The two examples are importantly different, though. Whatever goes in for x in these equations must be "logically independent," Ford says, both of the genus and of the species. What blocks a two-step explanation of red is that there is no value for x that is independent of the species, namely red. What blocks a two-step explanation of pure gold is that there is no value for x that is independent of the genus, namely gold. The difference between pure gold and impure gold is just that impure gold contains something that is, precisely, not gold.

Ford goes on to argue that action stands to intentional action as gold stands to pure gold, and that event stands to action as color stands to red. Just as there is nothing extra that gold must be to be gold, so there is nothing extra that action must be to be intentional action. And just as red is not the sum of color and anything else, so action is not the sum of event and anything else. The standard approach is thus doubly mistaken. On the standard approach, both action and intentional action are assumed to be accidental species, for which we should seek two-step explanations.

Ford really does succeed, I think, in explaining how there could fail to be an "extra feature." He gives us a clear picture of what it would be to abandon the standard approach.
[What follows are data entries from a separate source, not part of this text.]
Simulation summary

HSE06+D3 run on ZrSe2Br2 (C2/m, monoclinic), -2.4% (001) biaxial strain (remark: without LO-TO splitting) finished: highest Γ-point phonon frequency = 337 1/cm
PBEsol run on Ag2InBSe4 (I-4) (remark: without LO-TO splitting) finished: highest Γ-point phonon frequency = 537 1/cm
PBEsol run on ZrCdAg2S4 (I-42m, tetragonal) (remark: without LO-TO splitting) finished: highest Γ-point phonon frequency = 357 1/cm
PET-OMat-S (machine-learned potential) run on MoSi2-type AlAu2, uniaxial strain ∥ [110]: +0.8% (remark: without LO-TO splitting) finished: highest Γ-point phonon frequency = 191 1/cm
HSE06 run on AgPtCaGe2 (F222, orthorhombic), same cell size and shape as SrPtAgGe2 (remark: without LO-TO splitting) finished: highest Γ-point phonon frequency = 217 1/cm
EAM (force field) run on TaTiMo10 (P-1) (remark: without LO-TO splitting) finished: highest Γ-point phonon frequency = 296 1/cm
r2SCAN run on Ga4Cu2Fe (I4/mmm, tetragonal), same cell size and shape as FeCu2Al4 (remark: without LO-TO splitting) finished: highest Γ-point phonon frequency = 294 1/cm
MACE-MPA-0 (machine-learned potential) run on AlIn2Sc2N5 (R3m, rhombohedral) (remark: without LO-TO splitting) finished: highest Γ-point phonon frequency = 599 1/cm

First-principles data

We ran r²SCAN on a Ga atom (bonded to 4 O; to 5 O without the defect; 2.35 Å from the defect) at an O vacancy (charge +2; the missing O was bonded to 3 Ga and 1 Zn; nearest metals Ga at 2.1 Å, Zn at 2.3 Å, Ga at 2.4 Å, Ga at 2.4 Å and Ga at 3.1 Å) in amorphous InGaZnO4 of low density (5.53 g/cm³) (remark: such values missed their lab check; a learned potential made the glass) and found that its ⁷¹Ga C_Q is -16.9 MHz and its electric field gradient asymmetry parameter is 0.88.

We ran HISS on a Si vacancy with added 2 H near the interface of SiO2 on 4H-SiC(11-20) (interface 1, depth 2.3 Å on the 4H-SiC side) (remark: one site in one model; the defect moves or rebonds away from this site; a broken-symmetry spin state; not checked against measurements) and found that its ΔE$_{pass}$ (molecular H$_2$ reference, E$_F$ at 4H-SiC midgap, negative if exothermic) is -2.62 eV.

When an O atom (in C6H21HfN3O4Ta; bonded to H and Ta; donating an H bond to O; one of 3 alike) of the adsorbed product of the step Ta-O-H* + Hf(NMe2)4 → Ta-O-Hf(NMe2)3* + HNMe2 (earlier: TaCl5 binds at O-H and loses Cl as HCl, then H2O replaces the grafted group's Cl with OH, releasing HCl (four times)) on hydroxylated α-cristobalite SiO$_2$(101) (single silanols, 4.9 OH/nm²) (coverage 0.61 × 10¹⁴ cm⁻²) is calculated with r²SCAN on r²SCAN+rVV10 geometries (remark: the product may have lower forms), the atoms-in-molecules (AIM) charge on O in the ground state is -1.22 e, the net Bader charge of the core-ionized oxygen atom, core-hole charge included is -0.83 e, the change in adsorbate Bader electron population from the ground state to the core-hole state (overestimates electron transfer) is 0.16 and the max–min spread in initial-state O 1s chemical shifts among like atoms is 0.09 eV.

When the reaction Hf(NMe2)4 → Hf(NMe2)3* + NMe2* (Hf(NMe2)4 = tetrakis(dimethylamido)hafnium) at a full inhibitor layer of CF3COOH (bound by CF3COOH → C2O2F3* + ½ H2; 6.3 per nm²) on bare ruthenium(0001) (lateral cell area: 1.57 nm²) is calculated with r²SCAN+rVV10 (remark: not checked against measurements; from a constrained structure, not a true saddle; the adsorbed precursor is ionized, so this holds only at about one per cell; the inhibitors move aside, over an unknown barrier), the E$_{TS}$ − E$_{IS}$, with the adsorbed state as initial state (IS) is 5.89 eV.

When Al-substituted Pbca HfO$_2$ (antipolar orthorhombic), Al/(all cations) = 6.25%, compensating O vacancy site fraction = 1.56% (ε$_{xx}$ = ε$_{yy}$ = +2% referred to the polar phase's (001) plane, this phase's own lowest-energy orientation, one SQS realization, Hf$_{30}$Al$_2$O$_{63}$) is calculated with DFT-LDA (remark: not checked against measurements), the energy difference from the polar Pca2_1 film, E − E$_{film}$(Pca2_1) is -4.2 meV per formula unit.

We ran PBEsol ΔSCF on r²SCAN+rVV10 geometries on a C atom (in C14H17Ru; bonded to 3 C, and to Ir of the surface) of reacted Ru(EtCp)2 (split into C14H17Ru (on Ir) and H (on Ir)) on clean (111) surface of iridium (coverage 0.98 × 10¹⁴ cm⁻²) (remark: not checked against measurements; other products may be lower) and found that its core-level C 1s binding-energy shift (relative to C bonded to 3 C and Ru in gaseous Ru(EtCp)2, after adding the adsorbate-free surface's work function) is 0.02 eV.

We ran rev-vdW-DF2 on a single Cl atom adsorbed on the pristine β-Mo$_2$N(001) surface (remark: not checked against measurements) and found that its energy of adsorption from the free atom (negative for stable adsorption) is -4.147 eV.

When wurtzite-structure AlN containing 16.7 at.% gallium and 16.7 at.% yttrium relative to total cations (σ = 0, single SQS configuration, Al$_{32}$Ga$_8$Y$_8$N$_{48}$) is calculated with r²SCAN (remark: the same calculation in r2SCAN+rVV10 missed its lab check), the high-frequency dielectric constant perpendicular to the c axis is 4.91 and the ε∞ (E ∥ c) is 5.01.

When polar orthorhombic (Pca21) ZrO2 with Gd on 6.25% of the cation sites and F on 3.12% of the anion sites (stress-free, one quasi-random Zr30Gd2O62F2 cell, single domain, axis 1 the long one and 3 along the polarization as counted from fluorite) is calculated with GGA-PBEsol (remark: not checked against measurements), the C44 is 77 GPa, the C55 is 78 GPa and the C66 is 111 GPa.

When anatase TiO2 with 1 La for Ti and 1 interstitial Li in 8 formula units (lowest arrangement found, stress-free, space group P1, the ideal anatase cell's axes a ≤ b) is calculated with DFT-LDA (remark: the same calculation in r2SCAN+rVV10 missed its lab check; the cell is polar, so this may be a frozen ferroelectric's response), the soft-mode frequency ω$_s$ in the a direction is 232 1/cm, the soft phonon frequency for polarization along b is 209 1/cm, the frequency of the soft mode polarized along c is 274 1/cm, the relative contribution of the soft mode to the lattice dielectric constant along a is 0.15, the soft-mode fraction of the ionic dielectric constant along b is 0.25 and the ratio of the soft-mode dielectric strength to the ionic permittivity along c is 0.11.

We ran ωB97M-V//ωB97X-D3(BJ) on the gas-phase ion-pair formation e⁻ + NsBu2 → CH3CHNCH(CH3)CH2CH3⁺ + C2H5⁻ + e⁻ (parent molecule: di-sec-butylaminyl radical) (remark: not checked against measurements) and found that its minimum energy thermochemically required for the reaction at 0 K is 9.41 eV.

When the reaction N-H* + Si3H8 → N-SiH2(SiH3)* + SiH4 on a-Si$_3$N$_4$ with an areal density of 4.3 per nm² for NH$_2$ and 4.3 per nm² for NH (lateral cell area 1.16 nm², under 10 Pa of gas) is calculated with transition-state theory on optB88-vdW//r²SCAN+rVV10 (remark: not checked against measurements; its edge-sharing tetrahedra may be unusually reactive; one patch of a glass that a learned potential made; other bonds change too; the slab has a lower form), the Arrhenius-form activation energy for release of the gaseous product from the surface at 250 °C is 0.27 eV and the common logarithm of k$_{des}$ in s⁻¹ for the volatile product at 250 °C is 12.1.

We ran transition-state theory on r²SCAN+rVV10 on the reaction Hf(NO3)4 → HfN4O12* (with its ring open) at a full inhibitor layer of acetic acid (bound by AcOH → C2H3O2* + ½ H2; 7.4 per nm²), less one molecule per cell, on bare W(110) (1.48 nm² cell, gas at 10 Pa) (remark: not checked against measurements; a higher saddle may lie on the way; an unconfirmed saddle; the inhibitors move aside, over an unknown barrier; with estimated vibrations) and found that its log10(k$_{rev}$/s⁻¹) at 250 °C is 1.7 and its log10 of the reactive sticking probability at 250 °C is 0.0.

When the electron-attachment-induced fragmentation of vapor-phase ReS₃ into ReS₂⁻ and neutral S is calculated with PBE0-D3(BJ)//ωB97X-D3(BJ) (remark: not checked against measurements), the minimum energy thermochemically required for the reaction at 0 K is 2.44 eV.

We ran rev-vdW-DF2 on outward diffusion of H at the ferromagnetic Co(0001) surface (H_sub → H_ads at 2.1 atoms nm⁻², minimum-energy sites, subsurface site taken within the first 2.15 Å) and found that its overall classical barrier height (ZPE excluded) is 0.16 eV, its zero-point energy (ZPE) contribution to the activation barrier is 0.03 eV and its frequency factor at 300 °C is 9.1e+12 s⁻¹.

This is a huge advance. The paper also stands out for its accessibility to a general audience. It is required reading in my undergraduate course on reason and action, and would enhance many courses in areas outside of action theory.



[1] Donald Davidson, "Intending," in Essays on Actions and Events (Oxford: Oxford University Press, 1980), 92.

[2] See Michael Bratman, Intention, Plans, and Practical Reason (Cambridge, Mass.: Harvard University Press, 1987) and Sarah Paul, "How We Know What We're Doing," Philosophers' Imprint 9 (2009): 1-23.

[3] Setiya also gives a more abstract argument (182-183). The claim that inference relies on self-knowledge, he notes, is an instance of a more general claim, namely that rational capacities rely on beliefs about our mental states. He goes on to argue against that claim. It isn't clear to me, though, why the non-cognitivist should embrace the more general claim. For a defense of the view that reasoning requires self-knowledge, see Velleman, How We Get Along (Cambridge UP, 2009) 20-26.